> **ACTIVITIES**
(1) What conditions does the text on the chain rule and Riemann sum place on g(x), from "Let f(x) be defined" through "Suppose also for simplicity"? List all of them, including the one on its derivative.
(2) On whose theorem is the choice of the points xi_k based in the text on the chain rule and Riemann sum?

> **DOCUMENT TEXT**

○ ○ ○

Let f(x) be defined and continuous in [a,b] and g(x) defined and differantiable in [c,d] with values in [a,b], such that g(c) =a and g(d) = b.
Suppose also for simplicity that g'(x) >0.
The chain rule states that:
d/dx [f(g(x))] = f'(g(x)) g'(x)
Consider now the definite integral as limit of the Riemann sum:
int_c^d f'(g(x)) g'(x)dx = lim_(N->oo) sum_(n=0)^N f(g(xi_k))g'(xi_k)(x_(k+1)-x_k)
where x_0 < x_1 < ... < x_N in [c,d] and xi_k in (x_k,x_(k+1)).
As the choice of xi_k in the interval is arbitrary we can choose them as the points for which, based on Lagrange's theorem:
g'(xi_k) = (g(x_(k+1))-g(x_k))/(x_(k+1)-x_k)

○ ○ ○

> **SUPPLIED RECORDS**
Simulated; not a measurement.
{"formula": "Na3PaHf2Te6", "space_group": "P-1", "property": "relaxed structure and formation energy", "method": {"name": "r²SCAN+rVV10", "program": "dft", "known_error": "On compounds of Pa to Cm in our tests, with or without rVV10, it missed over 50 measured formation enthalpies by 0.07 to 0.08 eV per atom and 147 volumes by 2.2% on average. Its competing phases and elements may have used any of our builds. Put on one zero, their energies agreed within 0.13 meV per atom in nine of ten, but about one magnetic run in fifty ended in another state."}, "notes": ["A learned potential took the relaxation's first steps, and DFT finished it. No distortion of lower symmetry was looked for, except any that an order of spins or orbitals brings, so the crystal may be unstable against one.", "The values with spin–orbit coupling rest on a further run, with no atom moved and the spins started along c. All the others leave it out. With Pa to Cm we haven't tested the coupling's effect on the formation energy against measurement, and it can differ much between functionals and between programs.", "The hull is built from a list of measured and predicted phases of these elements, in the same method. Most of those were relaxed by a learned potential and then loosely by DFT, which in a few left the potential's cell as it was.", "In our tests the cohesive energies of 22 transition metals missed by 0.4 eV per atom on average, and a compound carries its elements' errors in proportion.", "In our tests the cohesive energies of Th to Cm missed by up to 1 eV per atom.", "The states at the Fermi level are averaged over about 0.1 eV.", "A label such as Na1 counts that element's sites, in the structure's order.", "Our list of phases has no other structure of this formula, so none was compared.", "Few compounds of Pa have been made, so a missing competing phase is likelier than usual.", "A partly filled 5f shell has several states in r²SCAN, and a calculation can end in one that is up to 0.1 eV per atom above the lowest, with another gap and another ranking of the magnetic orders. In our tests, r²SCAN's volumes for metals with moments on uranium, plutonium or americium ran from 6% too small to 15% too large. An order of the 5f electrons can distort a crystal far more here than it really does: in our tests it strained a cubic one by 3.5%.", "Protactinium has no stable isotope, so this crystal is radioactive.", "DFT can miss strong correlation in the 5f bands of protactinium, so the real states at the Fermi level may be quite different.", "r²SCAN+rVV10 can give a metal moments that are too large, or that the real one lacks, and can choose the wrong order."], "caution": "Some of these results are doubtful; see the notes after them.", "structure": {"cell": {"a": 7.192, "b": 7.193, "c": 8.036, "alpha": 72.51, "beta": 81.47, "gamma": 60.03}, "sites": [["Na", "1a", 0, 0, 0], ["Na", "2i", 0.3127, 0.3531, 0.0051], ["Pa", "1g", 0, 0.5, 0.5], ["Hf", "2i", 0.3531, 0.8492, 0.5012], ["Te", "2i", 0.0032, 0.7785, 0.7235], ["Te", "2i", 0.3451, 0.0744, 0.7462], ["Te", "2i", 0.352, 0.5807, 0.274]], "relaxed_in": "r²SCAN+rVV10", "before_relaxation": {"source": "a calculated one from the Alexandria database", "space_group": "C2/m", "cell": {"a": 7.141, "b": 12.394, "c": 8.243, "beta": 106.87}, "sites": [["Na", "2a", 0, 0, 0], ["Na", "4g", 0, 0.3392, 0], ["Pa", "2d", 0, 0.5, 0.5], ["Hf", "4h", 0, 0.1685, 0.5], ["Te", "4i", 0.2264, 0, 0.7262], ["Te", "8j", 0.2492, 0.174, 0.2714]]}}, "values": {"formation_energy_eV_per_atom": -1.005, "energy_above_hull_meV_per_atom": 53, "cohesive_energy_eV_per_atom": 4.23, "band_gap_eV": 0.0, "states_at_fermi_level_per_eV_per_atom": 0.24, "unenhanced_sommerfeld_coefficient_mJ_per_K2_per_mol_of_atoms": 0.57, "density_g_per_cm3": 6.88, "volume_Å3_per_atom": 28.62, "magnetic_order": "antiferromagnetic", "kind_of_order_is_decided_in_this_method": true, "net_moment_μB_per_formula_unit": 0.0, "formation_energy_with_spin_orbit_eV_per_atom": -0.996, "band_gap_with_spin_orbit_eV": 0.0, "states_at_fermi_level_with_spin_orbit_per_eV_per_atom": 0.29, "dimensions_of_bonding": 3, "is_polar": false, "nearest_neighbours_Å": {"Hf–Te": 2.87, "Pa–Te": 3.08, "Na–Te": 3.09}, "neighbours": {"Na1": "6 Te (2 at 3.09, 2 at 3.13 and 2 at 3.22 Å) [NaTe₆ octahedron, angles 79 to 101°]", "Na2": "6 Te at 3.12 to 3.21 Å [NaTe₆ octahedron, angles 78 to 104°]", "Pa": "6 Te (4 at 3.08 and 2 at 3.11 Å) [PaTe₆ octahedron]", "Hf": "6 Te at 2.87 to 3.03 Å and 1 Hf at 3.70 Å [HfTe₆ octahedron, angles 84 to 100°]", "Te1, Te2 and Te3": "2 Hf at 2.87 to 3.03 Å, 1 Pa at 3.08 to 3.11 Å and 3 Na at 3.09 to 3.22 Å"}, "shortest_distances_of_other_pairs_Å": {"Na–Na": 3.9}, "lowest_mixture_of_other_formulas": [{"formula": "Na2PaTe3", "space_group": "C2/m", "share_of_atoms": 0.5, "formation_energy_eV_per_atom": -1.164, "structure_is_from": "Alexandria"}, {"formula": "NaHf2Te4", "space_group": "P2/m", "share_of_atoms": 0.194, "formation_energy_eV_per_atom": -1.009, "structure_is_from": "Alexandria"}, {"formula": "Na2HfTe3", "space_group": "C2/m", "share_of_atoms": 0.167, "formation_energy_eV_per_atom": -1.092, "structure_is_from": "Alexandria"}, {"formula": "Hf3Te2", "space_group": "I4/mmm", "share_of_atoms": 0.139, "formation_energy_eV_per_atom": -0.709, "structure_is_from": "the Materials Project"}], "energy_above_that_mixture_meV_per_atom": 53}, "notes_on_the_results": {"notes": ["The crystal's relaxation began in space group C2/m with 12 atoms in the primitive cell, and didn't keep that symmetry.", "Through its 6 Te, each Na shares edges with 6 Na, 2 Pa and 4 Hf, and corners with 2 Pa and 4 Hf. Through its 6 Te, Pa shares edges with 6 Na and 6 Hf, and corners with 6 Na. Through its 6 Te, Hf shares edges with 6 Na, 3 Pa and 3 Hf, and corners with 6 Na.", "The formation energy is relative to bcc Na, tetragonal Pa, hcp Hf and trigonal Te.", "The moments on protactinium are the spins alone, without the orbital moment, which opposes the spin and is usually as large or larger. The real moments on protactinium, and their order, may be quite different, and in many such metals they vanish.", "Against the structure on which the magnetic orders were first compared, the lowest one's relaxation strains the crystal by up to 1.6% and shifts atoms by up to 0.22 Å."]}, "run_times": {"relaxation_and_ground_state": ["The learned potential PET-MAD, first guess at the structure, which DFT may not use (12 atoms): 13 s on 4 vCPUs (AMD EPYC).", "r²SCAN+rVV10 single point (12 atoms, 30 k-points, spin-polarised): 57 s on 4 vCPUs (Intel Xeon).", "r²SCAN+rVV10 single point, 20 runs: from 8 s (12 atoms, 100 k-points, spin-polarised, light settings) to 2.8 min (24 atoms, 144 k-points, spin-polarised) on 16 vCPUs, summing to 15 min.", "r²SCAN+rVV10 relaxation, 2 runs (spin-polarised): 72 s (12 atoms, 108 k-points, 9 steps) and 86 s (24 atoms, 72 k-points, 8 steps) on 16 vCPUs.", "r²SCAN+rVV10 single point with band energies (24 atoms, 144 k-points, bands at 200 k-points, spin-polarised): 7.7 min on 16 vCPUs (Intel Xeon).", "r²SCAN+rVV10 single point with density of states (24 atoms, 32 k-points, 256-point k-mesh for the density of states, spin-polarised): 2.1 min on 16 vCPUs (Intel Xeon).", "r²SCAN+rVV10+SOC single point with density of states (24 atoms, 32 k-points, 256-point k-mesh for the density of states): 2.7 min on 16 vCPUs (AMD EPYC).", "Together these used 8.0 vCPU-hours."]}}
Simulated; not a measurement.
{"formula": "Ag12GaAl3", "space_group": "P4/mmm", "property": "plasma frequency and Fermi velocity", "method": {"name": "r²SCAN", "program": "The DFT code and BoltzTraP2 26.3.1", "known_error": "In our tests on 28 metals, its plasma frequencies missed the measured ones by 13% in the median and were mostly too high, most of all in the magnets Fe and FeSn, at 1.7 and 2.6 times the measured."}, "notes": ["BoltzTraP2 interpolated the bands from 3570 irreducible k-points. The sums over the Fermi surface are at 300 K, without spin–orbit coupling. The plasma frequency is Drude's, unscreened. All electrons are taken to have one mean free path λ, which isn't calculated. Correlations that make electrons heavier are left out."], "structure": {"cell": {"a": 4.052, "c": 16.283}, "sites": [["Ag", "1a", 0, 0, 0], ["Ag", "1b", 0, 0, 0.5], ["Ag", "2g", 0, 0, 0.2506], ["Ag", "4i", 0, 0.5, 0.1265], ["Ag", "4i", 0, 0.5, 0.3753], ["Ga", "1c", 0.5, 0.5, 0], ["Al", "1d", 0.5, 0.5, 0.5], ["Al", "2h", 0.5, 0.5, 0.251]], "relaxed_in": "r²SCAN", "starting_structure": "a calculated one from the Alexandria database"}, "values": {"plasma_frequency_eV": 7.67, "rms_fermi_velocity_1e5_m_per_s": 11.4, "resistivity_times_mean_free_path_1e-16_ohm_m2": 9.95, "lowest_plasma_frequency_eV": 7.62, "highest_plasma_frequency_eV": 7.69, "resistivity_times_mean_free_path_along_best_axis_1e-16_ohm_m2": 9.87, "resistivity_times_mean_free_path_along_worst_axis_1e-16_ohm_m2": 10.1}, "ground_state": {"method": "r²SCAN", "program": "dft", "energy_above_hull_meV_per_atom": 49, "magnetic_order": "none"}, "notes_on_the_results": {"notes": ["The plasma frequency is 7.69 eV in the ab plane and 7.62 along c, with a root mean square of 7.67. On their own k-mesh, these sums have 0.29 states per eV and atom at the Fermi level.", "The resistivity times λ is 9.87 × 10⁻¹⁶ Ω m² in the ab plane and 10.1 along c, with a harmonic mean of 9.95."]}, "run_times": {"this_property": ["r²SCAN single point with band energies, 19 runs (16 atoms, 196 k-points): from 13 s (bands at 40 k-points) to 2.2 min (bands at 320 k-points) on 16 vCPUs, summing to 11 min.", "BoltzTraP2, band interpolation and Boltzmann transport, 5 runs (16 atoms, 10 bands): from 13 s (40 irreducible k-points) to 36 s (1,309 irreducible k-points) on 4 vCPUs (AMD EPYC), summing to 1.7 min.", "BoltzTraP2, band interpolation and Boltzmann transport (16 atoms, 10 bands, 3,570 irreducible k-points): 76 s on 32 vCPUs (Intel Xeon).", "Together these used 3.7 vCPU-hours."]}}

−3 were calculated, in a supercell of 54 atoms whose images lie 9.5 Å apart. There, at one mean-value k-point, away from Γ, VASP relaxed 45 defect structures with PBEsol, and then, with r²SCAN+rVV10, the best at each charge that the defect held. A relaxation stops, often at its first step in the second functional, once it is predicted to gain under 4 meV more in the first or 8 meV in the second, and that gain is counted. One that runs out of steps may have up to 50 meV left. The size correction (after Kumagai and Oba) uses a static permittivity of 5.8 to 14.8 by axis. Of the structures in PBEsol, 28 began from random distortions, at charges of +1, 0 and −1, and two of these came to no usable end. Where PBEsol left other forms near the best there, the lowest few were relaxed in r²SCAN+rVV10 too. That stage found no clearly lower state that is counted.", "Each layer's mean position in its plane was held, since in a supercell one defect can make whole layers slide, as it couldn't in a large crystal.", "Only the nearest neighbours are listed, so longer bonds may be left out.", "Every value leaves out spin–orbit coupling, which in r²SCAN+rVV10 hardly changes the host's gap.", "The host was relaxed with its symmetry kept. On a coarser k-mesh that both codes took, VASP's gap with the supercell's PAW files differs from our DFT code's in HSE06 by +0.013 eV (+0.9%), and in DD-RSH-CAM by +0.011 eV (+0.7%).", "DD-RSH-CAM's share of exact exchange comes from the electronic permittivity in r²SCAN, and wasn't made self-consistent. Fitted to the screening in the random-phase approximation on r²SCAN's bands, its inverse range is 1.39 Å⁻¹.", "The search can still miss a lower structure. In 91 settled defects of a random sample, twelve further random starting structures at each charge that they held lowered the least energy at some Fermi level by over 0.1 eV in 11, in r²SCAN's first supercell. The median of those falls was 0.4 eV (17% of the gap), and the largest 1.9 eV. One of them proved to be only scatter in the size correction, and at least one more didn't hold in the larger supercell. Counting unstable charges too, 27 of 424 states fell by over 0.1 eV. This record's values include no such further search.", "To scale any error here, 0.1 eV is 6.8% of this crystal's gap in HSE06. The tests and other runs of ours that the methods' notes cite mostly used earlier builds of the programs."], "on r²SCAN+rVV10": ["Aligned by the mean electrostatic potential, HSE06's valence-band top lies 0.29 eV below r²SCAN+rVV10's, and its conduction-band bottom 0.17 eV above r²SCAN+rVV10's, whose gap is 1.02 eV with the supercell's settings. Unless it is said below, a deep level stays put while those edges move, so its depth changes by that edge's shift.", "With r²SCAN+rVV10, VASP also relaxed the states that are stable or nearly so in a larger supercell, of 114 atoms whose images lie 13.8 Å apart, and corrected them likewise. That changed their energies by −0.03 eV at 0 and −0.11 eV at −1. In that cell they and the perfect crystal were last relaxed with four k-points in place of one, which by itself changed their energies by up to 0.01 eV, except that a state with a trapped or a widely spread carrier kept one, and takes that change from a state without it. The results include those changes, while the structures are the first cell's. Any other charge takes the change of the nearest one that was repeated. Counting from the valence-band top, the first cell alone gave (0/−1) shallow, about 0.086 eV from the valence-band top by a hydrogen-like model. A still larger cell might move the formation energy by up to as much again, either way.", "The level (0/−1) is shallow: no deeper state of its hole was found by a search that began in PBEsol, and a hydrogen-like model with a calculated band mass of 0.74 free-electron masses binds it by roughly 0.086 eV.", "At a charge of −1, it has 3 Mo at 2.12 Å and 1 S at 2.49 Å, where S had 3 Mo at 2.40 Å, and lies 0.6 Å off the site.", "With the Fermi level at the valence-band top, the formation energy is 3.92 eV at a charge of +1. By these runs that charge is never stable, and in a larger cell the defect may not keep it.", "The chemical potentials rest on energies at 0 K in r²SCAN+rVV10, by our DFT code, of the elements, the host and any competing phases, each relaxed within its symmetry and searched for lower magnetic states in small cells. Those phases were picked from lists of known and predicted crystals by earlier calculations and learned potentials' estimates, so one may have been missed. Unmeasured cells that seem to be only the host with a little of the guest weren't counted.", "The formation energy depends only on the difference between the two chemical potentials, and other pairs may give the same."], "on HSE06": ["Our DFT code then relaxed the perfect cell and four of the defect's structures in HSE06, on the same lattice but without dispersion forces. The perfect cell's atoms moved by up to 0.02 Å, which gained 0.14 eV, and the defect's structures were given the same moves beforehand. The valence-band top is the perfect cell's highest level, moved by HSE06's step from its k-point to the true top. The gap of 1.45 eV is HSE06's by our DFT code on r²SCAN's structure, less the 0.03 eV by which relaxing narrowed it at the cell's k-point.", "A carrier that is widely spread in r²SCAN isn't shown to be localised in the hybrid. In so small a cell such a hole's exchange with itself and the size correction tend to make its level too deep, and it may really be shallow.", "At each structure's end our DFT code searched for a lower electronic state, with the net spin free. The atoms were held in that search, so it can miss a state that is lower only once they have moved. For the states that count it found none more than 0.03 eV lower.", "With r²SCAN+rVV10, VASP also relaxed the states that are stable or nearly so in a larger supercell, of 114 atoms whose images lie 13.8 Å apart, and corrected them likewise. That changed their energies by −0.03 eV at 0 and −0.11 eV at −1. In that cell they and the perfect crystal were last relaxed with four k-points in place of one, which by itself changed their energies by up to 0.01 eV, except that a state with a trapped or a widely spread carrier kept one, and takes that change from a state without it. HSE06 wasn't run in that cell, and its energies at those charges are given the same changes. Any other charge takes the change of the nearest one that was repeated.", "As the Fermi level rises through the gap, the defect's charge goes from 0 to −1. (0/−1) lies 0.10 eV above the valence-band top and 1.34 eV below the conduction-band bottom. No positive state was found to be stable in the gap (though the crossing (+1/0) lies only 0.22 eV inside the valence band).", "Counting from the valence-band top, the study from r²SCAN+rVV10's energies, in HSE06's gap of 1.48 eV on r²SCAN's structure, has (0/−1) shallow, about 0.086 eV from the valence-band top by a hydrogen-like model.", "At a charge of −1, it has 3 Mo at 2.11 Å and 1 S at 2.45 Å, where S had 3 Mo at 2.39 Å, and lies 0.6 Å off the site. At a charge of 0, with one unpaired electron and 49% of the atoms' spin on three Mo, it has 3 Mo at 2.08 to 2.13 Å and 1 S at 2.41 Å, where S had 3 Mo at 2.39 Å, and lies 0.6 Å off the site.", "The defect's own relaxation in HSE06 gained 0.00 eV at +1, 0.01 eV at 0 and 0.00 eV at −1."], "on DD-RSH-CAM": ["Our DFT code then relaxed the perfect cell and four of the defect's structures in DD-RSH-CAM, on the same lattice but without dispersion forces. The perfect cell's atoms moved by up to 0.02 Å, which gained 0.14 eV, and the defect's structures were given the same moves beforehand. The valence-band top is the perfect cell's highest level, moved by DD-RSH-CAM's step from its k-point to the true top. The gap of 1.47 eV is DD-RSH-CAM's by our DFT code on r²SCAN's structure, less the 0.02 eV by which relaxing narrowed it at the cell's k-point. DD-RSH-CAM's share of exact exchange falls from 100% at short range to 8% at long range, which is the inverse of the crystal's electronic permittivity, and is half way between at 0.3 Å. Where a band edge is made of d levels whose shell isn't full, DD-RSH-CAM's gap can be far too wide: by 1 to 3 eV in the monoxides from MnO to NiO (Liu et al., 2020, J. Phys.: Condens. Matter 32, 015502). In our tests it is 0.7 eV too wide in TiO₂, whose shell is empty, and in LiCoO₂, whose cobalt has no moment, it is 6.5 eV where HSE06 gives 4.2.", "A carrier is widely spread in the hybrid. In so small a cell such a hole's exchange with itself and the size correction tend to make its level too deep, and it may really be shallow.", "At each structure's end our DFT code searched for a lower electronic state, with the net spin free. The atoms were held in that search, so it can miss a state that is lower only once they have moved. For the states that count it found none more than 0.03 eV lower.", "With r²SCAN+rVV10, VASP also relaxed the states that are stable or nearly so in a larger supercell, of 114 atoms whose images lie 13.8 Å apart, and corrected them likewise. That changed their energies by −0.03 eV at 0 and −0.11 eV at −1. In that cell they and the perfect crystal were last relaxed with four k-points in place of one, which by itself changed their energies by up to 0.01 eV, except that a state with a trapped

○ ○ ○

> **RESULTS**
(1)
- g(x) is defined in [c,d]
- g(x) is differentiable in [c,d]
- g(x) has values in [a,b]
- g(c) = a
- g(d) = b
- g'(x) > 0

(2) Lagrange's